## WHAT THE TASK ASKS
According to the backgammon article, what average value does Net Luck have on each roll?

## QUOTED PASSAGE

Hedging Toward Skill

Backgammon Articles

Hedging Toward Skill

by Douglas Zare

This article originally appeared in GammonVillage in 2000.
Thank you to Douglas Zare for his kind permission to reproduce it here.

Fundamental Equation of Luck and Skill

Backgammon is a game of luck and skill. To a casual observer, it may appear to be all luck. As one gains more skill and familiarity with the game, the depth of skill required to play well becomes increasingly clear. The luck is still there, though, much to our joy and frustration.

Sometimes one wants to strip away the luck. Is move A better than move B? Is player X stronger than player Y? A proper respect for the luck in the game is needed. Below, we will consider a method for cancelling most of the luck in backgammon, and will apply it to analyze a game between the computer programs Jellyfish and Snowie, both set on levels much stronger than I am.

I call the following equation the fundamental equation of games of luck and skill:

Final − Initial = Net Luck + Net Skill

Final refers to the final score. This might be +1 or −4 for a money game, or 100% mwc (match winning chances) or 0% mwc for a match.
Initial refers to the starting equity or mwc of the situation considered.
Net Luck as outlined in "A Measure of Luck," has average value 0 on each roll. It also has average value 0 in each game or match.
Net Skill is the difference in the total magnitude of the errors of the players when compared with technically perfect play.

Variance Reduction in Rollouts

Variance reduction for rollouts is described in more detail in David Montgomery's article in the February 2000 issue of Gammonline and in a preprint by Fredrik Dahl, "Variance reduction for Markov processes using state space evaluation for control variates." It is implemented in Jellyfish and Snowie. I summarize it for comparison.

## ENTRIES SUPPLIED
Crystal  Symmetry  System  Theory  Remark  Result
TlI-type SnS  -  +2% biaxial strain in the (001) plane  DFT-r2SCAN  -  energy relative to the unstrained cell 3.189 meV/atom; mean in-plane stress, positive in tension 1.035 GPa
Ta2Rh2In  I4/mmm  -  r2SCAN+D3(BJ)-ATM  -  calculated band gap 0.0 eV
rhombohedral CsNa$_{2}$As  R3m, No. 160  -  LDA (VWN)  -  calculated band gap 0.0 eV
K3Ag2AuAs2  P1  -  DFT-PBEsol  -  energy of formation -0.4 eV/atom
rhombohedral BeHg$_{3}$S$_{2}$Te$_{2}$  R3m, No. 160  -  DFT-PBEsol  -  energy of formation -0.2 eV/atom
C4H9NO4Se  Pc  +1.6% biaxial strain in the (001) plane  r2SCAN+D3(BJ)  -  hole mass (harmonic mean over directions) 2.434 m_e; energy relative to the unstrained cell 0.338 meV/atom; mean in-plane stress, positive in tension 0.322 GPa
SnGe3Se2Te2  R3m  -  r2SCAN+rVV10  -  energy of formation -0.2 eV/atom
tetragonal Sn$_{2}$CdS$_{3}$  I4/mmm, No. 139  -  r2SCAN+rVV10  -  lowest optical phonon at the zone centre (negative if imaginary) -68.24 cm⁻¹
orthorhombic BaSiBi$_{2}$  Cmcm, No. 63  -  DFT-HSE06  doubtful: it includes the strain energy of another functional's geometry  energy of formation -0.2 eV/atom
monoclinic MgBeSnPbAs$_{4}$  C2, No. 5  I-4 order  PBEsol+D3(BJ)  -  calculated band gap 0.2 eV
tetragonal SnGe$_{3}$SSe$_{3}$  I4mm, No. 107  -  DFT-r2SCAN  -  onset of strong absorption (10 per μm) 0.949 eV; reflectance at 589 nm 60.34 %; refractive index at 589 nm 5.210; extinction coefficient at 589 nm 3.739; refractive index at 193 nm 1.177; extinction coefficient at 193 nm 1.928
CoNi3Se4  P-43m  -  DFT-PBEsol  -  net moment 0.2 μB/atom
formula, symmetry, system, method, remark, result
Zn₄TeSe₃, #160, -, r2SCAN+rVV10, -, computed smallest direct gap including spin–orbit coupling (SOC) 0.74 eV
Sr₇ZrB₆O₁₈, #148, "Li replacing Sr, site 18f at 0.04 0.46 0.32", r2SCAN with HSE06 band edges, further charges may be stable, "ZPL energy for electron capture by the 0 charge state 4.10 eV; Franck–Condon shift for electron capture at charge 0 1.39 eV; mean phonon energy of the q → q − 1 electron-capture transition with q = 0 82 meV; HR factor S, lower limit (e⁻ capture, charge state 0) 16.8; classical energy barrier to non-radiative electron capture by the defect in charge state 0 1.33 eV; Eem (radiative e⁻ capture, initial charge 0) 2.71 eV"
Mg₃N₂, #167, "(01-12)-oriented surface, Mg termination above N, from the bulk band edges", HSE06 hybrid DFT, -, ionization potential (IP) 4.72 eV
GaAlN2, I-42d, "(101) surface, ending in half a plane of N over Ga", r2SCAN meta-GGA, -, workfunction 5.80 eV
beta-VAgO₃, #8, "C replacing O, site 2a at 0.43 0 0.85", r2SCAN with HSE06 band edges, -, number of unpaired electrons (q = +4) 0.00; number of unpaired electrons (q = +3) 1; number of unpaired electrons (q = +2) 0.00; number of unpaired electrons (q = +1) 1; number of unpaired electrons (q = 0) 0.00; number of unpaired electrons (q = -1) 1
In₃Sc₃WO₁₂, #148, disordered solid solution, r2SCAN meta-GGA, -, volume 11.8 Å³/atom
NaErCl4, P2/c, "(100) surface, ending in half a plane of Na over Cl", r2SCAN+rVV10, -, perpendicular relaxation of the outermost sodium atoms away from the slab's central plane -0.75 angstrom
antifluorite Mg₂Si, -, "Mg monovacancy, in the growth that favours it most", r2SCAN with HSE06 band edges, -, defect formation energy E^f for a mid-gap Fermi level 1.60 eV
---
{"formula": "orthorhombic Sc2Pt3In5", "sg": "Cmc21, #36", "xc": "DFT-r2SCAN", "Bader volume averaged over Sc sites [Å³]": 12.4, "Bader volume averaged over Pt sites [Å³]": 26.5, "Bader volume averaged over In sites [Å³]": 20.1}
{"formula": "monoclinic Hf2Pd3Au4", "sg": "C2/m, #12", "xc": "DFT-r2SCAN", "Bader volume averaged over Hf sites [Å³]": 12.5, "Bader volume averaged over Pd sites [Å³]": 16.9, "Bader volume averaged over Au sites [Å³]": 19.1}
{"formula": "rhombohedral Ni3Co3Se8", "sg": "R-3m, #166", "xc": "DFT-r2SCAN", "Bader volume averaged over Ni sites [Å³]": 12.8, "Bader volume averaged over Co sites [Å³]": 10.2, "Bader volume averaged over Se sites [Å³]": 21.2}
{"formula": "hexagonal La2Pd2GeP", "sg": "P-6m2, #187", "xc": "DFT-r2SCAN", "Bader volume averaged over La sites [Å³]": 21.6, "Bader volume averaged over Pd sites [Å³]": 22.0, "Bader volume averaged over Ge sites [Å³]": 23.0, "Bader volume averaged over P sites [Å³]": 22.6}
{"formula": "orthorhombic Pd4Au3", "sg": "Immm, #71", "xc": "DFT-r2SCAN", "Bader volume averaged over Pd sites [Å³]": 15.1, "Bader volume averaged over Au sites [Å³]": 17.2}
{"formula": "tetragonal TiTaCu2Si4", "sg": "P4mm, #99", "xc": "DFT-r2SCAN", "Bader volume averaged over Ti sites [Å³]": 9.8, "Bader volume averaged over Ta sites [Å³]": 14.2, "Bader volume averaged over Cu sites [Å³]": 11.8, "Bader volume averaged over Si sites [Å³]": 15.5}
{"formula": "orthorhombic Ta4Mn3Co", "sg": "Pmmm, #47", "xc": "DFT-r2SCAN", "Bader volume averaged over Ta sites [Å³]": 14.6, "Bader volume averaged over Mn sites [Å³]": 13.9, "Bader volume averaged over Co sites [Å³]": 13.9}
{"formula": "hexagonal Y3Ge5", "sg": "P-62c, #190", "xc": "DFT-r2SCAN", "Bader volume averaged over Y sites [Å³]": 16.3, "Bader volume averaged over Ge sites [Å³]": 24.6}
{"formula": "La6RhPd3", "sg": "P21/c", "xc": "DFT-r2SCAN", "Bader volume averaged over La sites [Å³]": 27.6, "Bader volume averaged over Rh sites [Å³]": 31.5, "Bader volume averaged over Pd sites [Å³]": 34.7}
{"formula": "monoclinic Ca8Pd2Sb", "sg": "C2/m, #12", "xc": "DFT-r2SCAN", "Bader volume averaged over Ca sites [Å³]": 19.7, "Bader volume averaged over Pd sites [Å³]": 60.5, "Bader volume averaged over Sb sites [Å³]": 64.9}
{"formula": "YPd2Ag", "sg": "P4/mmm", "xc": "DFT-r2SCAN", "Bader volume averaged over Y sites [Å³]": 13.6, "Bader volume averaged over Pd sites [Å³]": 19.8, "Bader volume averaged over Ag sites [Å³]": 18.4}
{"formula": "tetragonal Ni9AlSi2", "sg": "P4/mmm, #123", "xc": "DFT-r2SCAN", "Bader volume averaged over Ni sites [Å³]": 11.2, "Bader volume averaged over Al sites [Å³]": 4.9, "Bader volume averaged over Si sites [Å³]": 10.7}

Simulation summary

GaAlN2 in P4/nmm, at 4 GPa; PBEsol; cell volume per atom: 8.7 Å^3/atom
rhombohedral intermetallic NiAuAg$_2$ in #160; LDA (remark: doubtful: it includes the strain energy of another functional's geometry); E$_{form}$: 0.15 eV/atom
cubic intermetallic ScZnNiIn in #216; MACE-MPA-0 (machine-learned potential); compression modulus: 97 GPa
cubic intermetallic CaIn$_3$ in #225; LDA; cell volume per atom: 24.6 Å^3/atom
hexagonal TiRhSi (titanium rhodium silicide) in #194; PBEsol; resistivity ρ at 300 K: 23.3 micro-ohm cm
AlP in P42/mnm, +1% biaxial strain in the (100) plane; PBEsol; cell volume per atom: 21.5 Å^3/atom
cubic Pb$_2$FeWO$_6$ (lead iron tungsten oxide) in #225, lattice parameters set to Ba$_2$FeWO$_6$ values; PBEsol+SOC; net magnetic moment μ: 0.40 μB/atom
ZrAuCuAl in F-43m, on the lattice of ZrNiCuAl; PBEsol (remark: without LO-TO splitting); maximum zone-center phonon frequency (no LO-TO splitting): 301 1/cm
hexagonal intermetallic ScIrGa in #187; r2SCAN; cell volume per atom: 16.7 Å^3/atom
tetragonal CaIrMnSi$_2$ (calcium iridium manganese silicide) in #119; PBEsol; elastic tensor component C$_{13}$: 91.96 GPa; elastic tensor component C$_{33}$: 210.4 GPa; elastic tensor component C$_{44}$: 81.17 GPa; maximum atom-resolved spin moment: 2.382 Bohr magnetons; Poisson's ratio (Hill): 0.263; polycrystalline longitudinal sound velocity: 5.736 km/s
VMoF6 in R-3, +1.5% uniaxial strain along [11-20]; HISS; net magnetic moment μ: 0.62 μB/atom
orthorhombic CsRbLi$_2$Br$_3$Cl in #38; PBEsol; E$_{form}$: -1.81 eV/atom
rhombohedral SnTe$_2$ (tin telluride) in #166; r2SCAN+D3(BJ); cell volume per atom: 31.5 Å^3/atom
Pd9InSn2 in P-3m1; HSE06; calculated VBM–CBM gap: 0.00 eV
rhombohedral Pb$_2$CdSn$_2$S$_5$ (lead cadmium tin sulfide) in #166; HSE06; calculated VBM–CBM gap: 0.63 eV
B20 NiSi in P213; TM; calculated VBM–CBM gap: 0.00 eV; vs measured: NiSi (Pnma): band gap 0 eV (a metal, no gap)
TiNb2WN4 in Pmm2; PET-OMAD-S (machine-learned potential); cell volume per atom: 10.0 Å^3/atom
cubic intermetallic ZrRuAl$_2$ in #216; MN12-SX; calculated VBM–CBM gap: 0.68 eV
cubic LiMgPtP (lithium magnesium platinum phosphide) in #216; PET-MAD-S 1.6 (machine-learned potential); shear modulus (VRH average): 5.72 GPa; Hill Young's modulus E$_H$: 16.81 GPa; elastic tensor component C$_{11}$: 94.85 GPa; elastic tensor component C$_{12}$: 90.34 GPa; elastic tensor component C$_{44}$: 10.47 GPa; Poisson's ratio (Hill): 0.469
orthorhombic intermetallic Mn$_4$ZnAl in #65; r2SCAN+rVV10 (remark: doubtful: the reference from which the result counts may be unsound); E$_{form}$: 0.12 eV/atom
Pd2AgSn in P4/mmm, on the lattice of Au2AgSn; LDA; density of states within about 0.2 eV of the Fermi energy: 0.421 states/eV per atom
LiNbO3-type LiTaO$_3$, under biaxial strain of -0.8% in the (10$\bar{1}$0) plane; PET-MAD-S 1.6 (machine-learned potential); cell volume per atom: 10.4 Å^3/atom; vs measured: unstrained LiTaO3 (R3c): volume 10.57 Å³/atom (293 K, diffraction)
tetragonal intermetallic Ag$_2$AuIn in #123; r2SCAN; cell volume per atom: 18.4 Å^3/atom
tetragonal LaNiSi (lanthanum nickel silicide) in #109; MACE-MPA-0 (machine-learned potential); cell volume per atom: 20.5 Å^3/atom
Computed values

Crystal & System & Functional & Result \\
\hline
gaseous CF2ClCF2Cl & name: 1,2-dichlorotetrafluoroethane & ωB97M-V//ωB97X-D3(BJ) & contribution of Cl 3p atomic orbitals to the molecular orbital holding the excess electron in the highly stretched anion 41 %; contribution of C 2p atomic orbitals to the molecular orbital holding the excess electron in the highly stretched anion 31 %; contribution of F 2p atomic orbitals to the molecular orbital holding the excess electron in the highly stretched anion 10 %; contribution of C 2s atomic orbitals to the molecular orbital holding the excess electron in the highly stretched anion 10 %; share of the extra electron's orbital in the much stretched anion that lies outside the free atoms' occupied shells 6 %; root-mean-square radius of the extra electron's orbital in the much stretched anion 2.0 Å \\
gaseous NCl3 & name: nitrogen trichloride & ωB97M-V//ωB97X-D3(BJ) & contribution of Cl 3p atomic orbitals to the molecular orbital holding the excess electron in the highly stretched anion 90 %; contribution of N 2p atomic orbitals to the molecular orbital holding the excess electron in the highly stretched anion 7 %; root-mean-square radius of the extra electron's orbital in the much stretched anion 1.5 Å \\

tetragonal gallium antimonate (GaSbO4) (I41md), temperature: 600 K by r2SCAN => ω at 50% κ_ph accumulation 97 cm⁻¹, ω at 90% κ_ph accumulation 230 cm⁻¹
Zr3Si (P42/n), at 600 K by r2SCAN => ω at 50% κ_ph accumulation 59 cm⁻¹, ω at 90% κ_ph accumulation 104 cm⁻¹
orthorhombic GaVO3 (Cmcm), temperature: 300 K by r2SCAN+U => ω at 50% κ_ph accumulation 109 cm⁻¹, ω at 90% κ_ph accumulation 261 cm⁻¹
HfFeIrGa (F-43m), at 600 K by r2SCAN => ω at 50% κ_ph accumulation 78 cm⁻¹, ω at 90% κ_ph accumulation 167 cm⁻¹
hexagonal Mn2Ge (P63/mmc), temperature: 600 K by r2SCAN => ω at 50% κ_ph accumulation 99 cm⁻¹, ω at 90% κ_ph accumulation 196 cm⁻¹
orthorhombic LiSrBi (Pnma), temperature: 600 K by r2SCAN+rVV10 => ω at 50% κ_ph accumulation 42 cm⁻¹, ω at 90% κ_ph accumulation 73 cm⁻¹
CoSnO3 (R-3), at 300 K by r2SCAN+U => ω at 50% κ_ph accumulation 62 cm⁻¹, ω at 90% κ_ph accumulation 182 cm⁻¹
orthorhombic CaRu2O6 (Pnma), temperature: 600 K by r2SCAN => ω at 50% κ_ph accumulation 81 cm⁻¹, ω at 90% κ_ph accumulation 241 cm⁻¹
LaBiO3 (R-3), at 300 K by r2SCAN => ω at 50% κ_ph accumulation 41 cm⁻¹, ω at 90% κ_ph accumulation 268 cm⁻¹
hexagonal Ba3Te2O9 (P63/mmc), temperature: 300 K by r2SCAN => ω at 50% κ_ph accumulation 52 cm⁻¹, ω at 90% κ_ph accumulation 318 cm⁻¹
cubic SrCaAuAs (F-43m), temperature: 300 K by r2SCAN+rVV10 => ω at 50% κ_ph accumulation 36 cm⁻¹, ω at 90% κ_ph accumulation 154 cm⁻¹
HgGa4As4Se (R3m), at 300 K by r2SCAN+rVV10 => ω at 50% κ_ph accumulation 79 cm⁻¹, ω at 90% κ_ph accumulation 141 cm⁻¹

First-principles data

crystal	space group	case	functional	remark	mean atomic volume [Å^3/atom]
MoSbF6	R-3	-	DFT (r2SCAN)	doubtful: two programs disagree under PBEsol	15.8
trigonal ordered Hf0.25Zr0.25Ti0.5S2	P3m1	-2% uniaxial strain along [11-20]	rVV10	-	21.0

## YOUR SOLUTION
Net Luck has an average value of 0 on each roll.